Typically, writing problems in the DCP form is natural, but in some cases
manipulation is required to construct expressions that satisfy the rules. For
each set of mathematical expressions below, first briefly explain why each
defines a convex set. Then, give an equivalent DCP expression along with a brief
explanation of why the DCP expression is equivalent to the original for each
set.

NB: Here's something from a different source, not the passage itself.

DFT results

lanthanum monofluoride in P-3m1 by r²SCAN -> formation energy -2.96 eV per atom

DCP expressions should be given in a form that passes analysis (a green
tick on the left of the expression box) at
\url{http://dcp.stanford.edu/analyzer}.
Note: this question is really about developing a better understanding of the
various composition rules for convex functions.
\begin{enumerate}[i.]
\item $\|(x, y, z)\|_2^2 \le 1$
\item $\sqrt{x^2 + 1} \le 3x + y$
\item $1/x + 2/y \le 5, x > 0, y > 0$
\item $(x+y)^2/\sqrt{y} \le x - y + 5, y > 0$
\item $(x+z)y \ge 1, x+z \ge 0, y \ge 0$
\item $\|(x + 2y, x-y)\|_2 = 0$
\item $x\sqrt{y} \ge 1$, $x \ge 0, y \ge 0$
\item $\log(e^{y-1} + e^{x/2}) \le -e^x $
\end{enumerate}
\end{document}